Local Woman Starts Portable Hairdressing Business on the Subway
 
 TORONTO, ON — Toronto native Paula Cuttingham has found a new portable way to make money from her passion—cutting hair aboard the subway. She cuts from Monday to Friday, from 9 am to 7 pm, and frequently plays a high-stakes game of hide-and-seek with TTC workers. Paula Cuttingham always dreamed of cutting hair, but was never trained due to her very unsteady hands. After getting fired from her job counting beans due to spilling her beans countless times, she was riding the subway home when she noticed a man with very long hair. The idea was born: a portable hair salon aboard the TTC.
“I think Paula’s haircuts are a bang for your buck!” frequent customer Crazee Hare raved in a recent interview at Spadina station. “Her prices are affordable, which allows me to get my haircut for only forty-five cents! ”. Half of Crazee’s head was styled as a buzz cut, and the other half in the form of a bowl cut, along with being covered in bald spots.

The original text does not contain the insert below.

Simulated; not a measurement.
{"formula": "CeUN2H", "space_group": "P4/nmm", "property": "magnetic ground state among collinear orders", "method": {"name": "r²SCAN", "program": "dft", "known_error": "On compounds of Ce, Yb and the actinides in our tests, it told rightly whether a magnet has a net moment or is an antiferromagnet in 29 of 41, and gave moments to 30 of 43 that have no magnetic order. Its competing phases and elements may have used any of our builds. Put on one zero, their energies agreed within 0.13 meV per atom in nine of ten, but about one magnetic run in fifty ended in another state."}, "notes": ["The moments are spins alone, and a site's is that within a sphere whose radius is about 0.4 of its atom's shortest bond.", "A label such as N1 counts that element's sites, in the structure's order.", "The values with spin–orbit coupling rest on a further run, with no atom moved and the spins started along c. All the others leave it out. A small change in Ce's spin doesn't show that the coupling matters little.", "The polarisation is averaged over about 0.1 eV.", "r²SCAN leaves the 4f electron of trivalent Ce at the Fermi level, which can make an insulator a metal. A partly filled 4f shell has several states in r²SCAN, and a calculation can end in one that is up to 0.1 eV per atom above the lowest.", "A partly filled 5f shell has several states in r²SCAN, and a calculation can end in one that is up to 0.1 eV per atom above the lowest, with another gap and another ranking of the magnetic orders. In our tests, r²SCAN's volumes for metals with moments on uranium ran from 4% too small to 7% too large. In our tests against measurement, r²SCAN bound U₂N₃ too strongly, by 0.12 to 0.15 eV per atom, though it had UN's formation energy right.", "The moments on uranium are the spins alone, without the orbital moment, which opposes the spin and is usually as large or larger. The real moments on uranium, and their order, may be quite different, and in many such metals they vanish.", "DFT can miss strong correlation in the 5f bands of uranium, so the real states at the Fermi level may be quite different.", "r²SCAN can give a metal moments that are too large, or that the real one lacks, and can choose the wrong order.", "The moment on Ce is the spin alone, without the orbital moment, which opposes the spin and is usually larger."], "caution": "Some of these results are doubtful; see the notes after them.", "structure": {"origin_choice": 2, "cell": {"a": 3.485, "c": 11.278}, "sites": [["Ce", "2c", 0.25, 0.25, 0.1443], ["U", "2c", 0.25, 0.25, 0.6103], ["N", "2c", 0.25, 0.25, 0.3857], ["N", "2c", 0.25, 0.25, 0.7956], ["H", "2a", 0.75, 0.25, 0]], "relaxed_in": "r²SCAN", "starting_structure": "a calculated one from the Alexandria database"}, "values": {"magnetic_order": "ferromagnetic", "kind_of_order_is_decided_in_this_method": false, "net_moment_μB_per_formula_unit": 2.77, "magnetisation_T": 0.47, "site_moments_μB": {"Ce": 0.76, "U": 1.31, "N1": -0.13, "N2": -0.07}, "spin_polarisation_at_fermi_level_percent": 87, "with_spin_orbit": {"sizes_of_spin_moments_μB": {"Ce": 0.74, "U": 1.17}, "net_spin_moment_μB_per_formula_unit": 2.58}, "without_it_on_the_same_k_points": {"sizes_of_spin_moments_μB": {"Ce": 0.76, "U": 1.32}, "net_spin_moment_μB_per_formula_unit": 2.8}, "list_of_orders_from_another_structure_or_filling": [{"order": "parallel spins", "energy_meV_per_magnetic_atom": 0}, {"order": "spins opposed in none of the U–U pairs at 3.49 Å, none at 4.88 Å, none at 4.98 Å, all of the Ce–Ce pairs at 4.07 Å, none of the Ce–U pairs at 3.69 Å and none at 5.26 Å", "energy_meV_per_magnetic_atom": 1.0}, {"order": "spins opposed in 1/3 of the U–U pairs at 3.49 Å, none at 4.88 Å, none at 4.98 Å, all of the Ce–Ce pairs at 4.07 Å, none of the Ce–U pairs at 3.69 Å and all at 5.26 Å", "energy_meV_per_magnetic_atom": 4.5}, {"order": "spins opposed in half of the U–U pairs at 3.49 Å, all at 4.88 Å, all at 4.98 Å, half of the Ce–Ce pairs at 4.07 Å, half of the Ce–U pairs at 3.69 Å and none at 5.26 Å", "energy_meV_per_magnetic_atom": 7.1}, {"order": "Ce opposed to U (spins opposed in none of the U–U pairs at 3.49 Å, none at 4.88 Å, none at 4.98 Å, none of the Ce–Ce pairs at 4.07 Å, all of the Ce–U pairs at 3.69 Å and all at 5.26 Å)", "energy_meV_per_magnetic_atom": 10.1}]}, "ground_state": {"method": "r²SCAN", "program": "dft", "energy_above_hull_meV_per_atom": 7}, "notes_on_the_results": {"notes": ["By their coarse meshes of k-points, the list's energies can be several meV off.", "The runs in the list of orders had another structure, spin state or filling of the orbitals than the ground state, so their energies don't measure the coupling of its spins.", "The magnetic order is undecided, since the lowest states are too close to rank with confidence. One of them has opposed spins and no net moment, and the values are for another. The pairs of U spins that N bridges at over 140° are U–N–U at 4.93 Å (178°).", "This is the lowest state found from 31 collinear starts. The list's distances and energies, per Ce or U atom, are from rougher runs with fewer k-points, on one structure close to the final one. With the two compared states relaxed and with the full k-points, the best other state (spins opposed in half of the U–U pairs at 3.49 Å, all at 4.88 Å, all at 4.98 Å, half of Ce–Ce at 4.07 Å, half of Ce–U at 3.69 Å and all at 5.26 Å) lies 2.3 meV per Ce or U atom higher. The list leaves out further states, from +5.6 up.", "Parallel spins gain 36 meV per Ce or U atom on leaving the crystal's symmetry, under which the electrons share a degenerate level's orbitals equally. That comes from filling some of those orbitals rather than others, together with the distortion, and mostly from the filling if the atoms hardly move.", "Spin–orbit coupling, which the search of orders leaves out, splits an f shell's levels by itself, so the real crystal may gain nothing by distorting.", "A distortion to a lower symmetry strains the crystal by up to 1.0%, which is averaged out in the structure that is given. Before that averaging, U has 6 N (1 at 2.09 and 5 at 2.44 to 2.53 Å)."]}}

One of the Flounder’s employees, Buzz Cuut, purchased a haircut from Cuttingham this morning, and requested a trim for eighty cents. The haircut resulted in the top of his head shaved to bald and only the crown of his hair remaining. Like his hair, his session was cut short, due to TTC workers entering the train to shut down Paula, forcing her to flee like a vigilante on the run.
“This business is disruptive, illegal and a disgrace to hairdressers everywhere,” said Carol Thomas, a TTC employee at the station of Spadina. “There has been a trend of awful haircuts from passengers, every day I see people with lopsided bangs, accidental mullets, and bald spots. This woman doesn’t know how to cut hair, and I don’t know how she is still in business.”
However one views Paula Cuttinghams business of Subway Hairdressing, it’s fair to say that Canada’s entrepreneurs are as fearless as they are questionable. The only question left is, would you trust your hair to a woman who cuts on a moving subway?